**WHAT THE TASK REQUIRES**
From the listing below, copy only the lines from the line that contains "HSE06 hybrid DFT" to the line that contains "r2SCAN meta-GGA run on HfZr3N4", counting those two lines as part of the copy.

**LISTED RECORDS**
+ + + +
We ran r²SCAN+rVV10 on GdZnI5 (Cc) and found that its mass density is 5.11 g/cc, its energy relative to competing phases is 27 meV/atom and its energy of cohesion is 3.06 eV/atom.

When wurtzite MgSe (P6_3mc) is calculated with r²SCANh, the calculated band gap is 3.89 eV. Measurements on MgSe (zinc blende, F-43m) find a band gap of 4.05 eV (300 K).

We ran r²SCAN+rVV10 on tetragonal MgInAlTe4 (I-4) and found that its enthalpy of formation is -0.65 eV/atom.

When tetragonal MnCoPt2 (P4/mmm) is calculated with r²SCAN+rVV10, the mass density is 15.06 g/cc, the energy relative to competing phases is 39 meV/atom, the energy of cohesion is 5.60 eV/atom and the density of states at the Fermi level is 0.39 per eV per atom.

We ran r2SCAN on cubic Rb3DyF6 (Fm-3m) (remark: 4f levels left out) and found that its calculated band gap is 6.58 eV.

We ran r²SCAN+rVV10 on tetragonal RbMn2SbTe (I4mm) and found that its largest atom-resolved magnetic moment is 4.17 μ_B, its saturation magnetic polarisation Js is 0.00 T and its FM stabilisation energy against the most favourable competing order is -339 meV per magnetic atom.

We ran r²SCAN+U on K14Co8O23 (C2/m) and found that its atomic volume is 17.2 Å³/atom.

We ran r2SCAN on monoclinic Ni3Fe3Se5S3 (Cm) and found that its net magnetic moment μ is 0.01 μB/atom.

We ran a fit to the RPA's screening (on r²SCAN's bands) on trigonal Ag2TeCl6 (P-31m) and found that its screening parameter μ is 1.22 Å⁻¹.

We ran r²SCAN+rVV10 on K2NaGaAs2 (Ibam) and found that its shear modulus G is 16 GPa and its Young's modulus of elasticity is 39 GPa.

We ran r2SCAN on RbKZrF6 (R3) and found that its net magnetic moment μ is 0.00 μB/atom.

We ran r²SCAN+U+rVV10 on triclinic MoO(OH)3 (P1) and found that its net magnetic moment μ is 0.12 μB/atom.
+ + + +
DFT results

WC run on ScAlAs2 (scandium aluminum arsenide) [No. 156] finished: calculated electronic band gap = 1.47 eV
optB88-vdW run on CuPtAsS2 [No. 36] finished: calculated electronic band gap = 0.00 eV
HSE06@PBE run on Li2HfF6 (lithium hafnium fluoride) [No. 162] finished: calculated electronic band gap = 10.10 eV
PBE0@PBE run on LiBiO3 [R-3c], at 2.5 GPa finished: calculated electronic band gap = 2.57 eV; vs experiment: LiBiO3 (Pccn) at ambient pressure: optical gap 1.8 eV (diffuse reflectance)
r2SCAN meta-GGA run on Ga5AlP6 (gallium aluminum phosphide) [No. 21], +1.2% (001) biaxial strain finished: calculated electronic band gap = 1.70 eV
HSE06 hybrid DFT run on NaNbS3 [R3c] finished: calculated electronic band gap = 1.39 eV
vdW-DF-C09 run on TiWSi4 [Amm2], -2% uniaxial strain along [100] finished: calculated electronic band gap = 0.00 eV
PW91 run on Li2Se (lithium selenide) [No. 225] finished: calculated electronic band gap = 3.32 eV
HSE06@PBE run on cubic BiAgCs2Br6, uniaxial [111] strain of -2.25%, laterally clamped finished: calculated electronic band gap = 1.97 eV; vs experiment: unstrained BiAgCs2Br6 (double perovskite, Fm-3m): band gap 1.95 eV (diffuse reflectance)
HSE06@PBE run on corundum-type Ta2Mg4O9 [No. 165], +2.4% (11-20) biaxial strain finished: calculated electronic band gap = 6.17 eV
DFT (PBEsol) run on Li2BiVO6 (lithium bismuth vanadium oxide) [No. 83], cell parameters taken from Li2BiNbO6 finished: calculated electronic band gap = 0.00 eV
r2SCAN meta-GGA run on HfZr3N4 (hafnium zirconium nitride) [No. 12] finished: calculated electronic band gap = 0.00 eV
+ + + +
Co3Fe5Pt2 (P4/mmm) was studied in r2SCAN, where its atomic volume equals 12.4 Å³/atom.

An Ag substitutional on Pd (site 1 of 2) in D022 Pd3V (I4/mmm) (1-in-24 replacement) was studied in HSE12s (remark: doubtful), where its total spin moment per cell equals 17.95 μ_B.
+ + + +
**PROBLEM SOLUTION**
HSE06 hybrid DFT run on NaNbS3 [R3c] finished: calculated electronic band gap = 1.39 eV
vdW-DF-C09 run on TiWSi4 [Amm2], -2% uniaxial strain along [100] finished: calculated electronic band gap = 0.00 eV
PW91 run on Li2Se (lithium selenide) [No. 225] finished: calculated electronic band gap = 3.32 eV
HSE06@PBE run on cubic BiAgCs2Br6, uniaxial [111] strain of -2.25%, laterally clamped finished: calculated electronic band gap = 1.97 eV; vs experiment: unstrained BiAgCs2Br6 (double perovskite, Fm-3m): band gap 1.95 eV (diffuse reflectance)
HSE06@PBE run on corundum-type Ta2Mg4O9 [No. 165], +2.4% (11-20) biaxial strain finished: calculated electronic band gap = 6.17 eV
DFT (PBEsol) run on Li2BiVO6 (lithium bismuth vanadium oxide) [No. 83], cell parameters taken from Li2BiNbO6 finished: calculated electronic band gap = 0.00 eV
r2SCAN meta-GGA run on HfZr3N4 (hafnium zirconium nitride) [No. 12] finished: calculated electronic band gap = 0.00 eV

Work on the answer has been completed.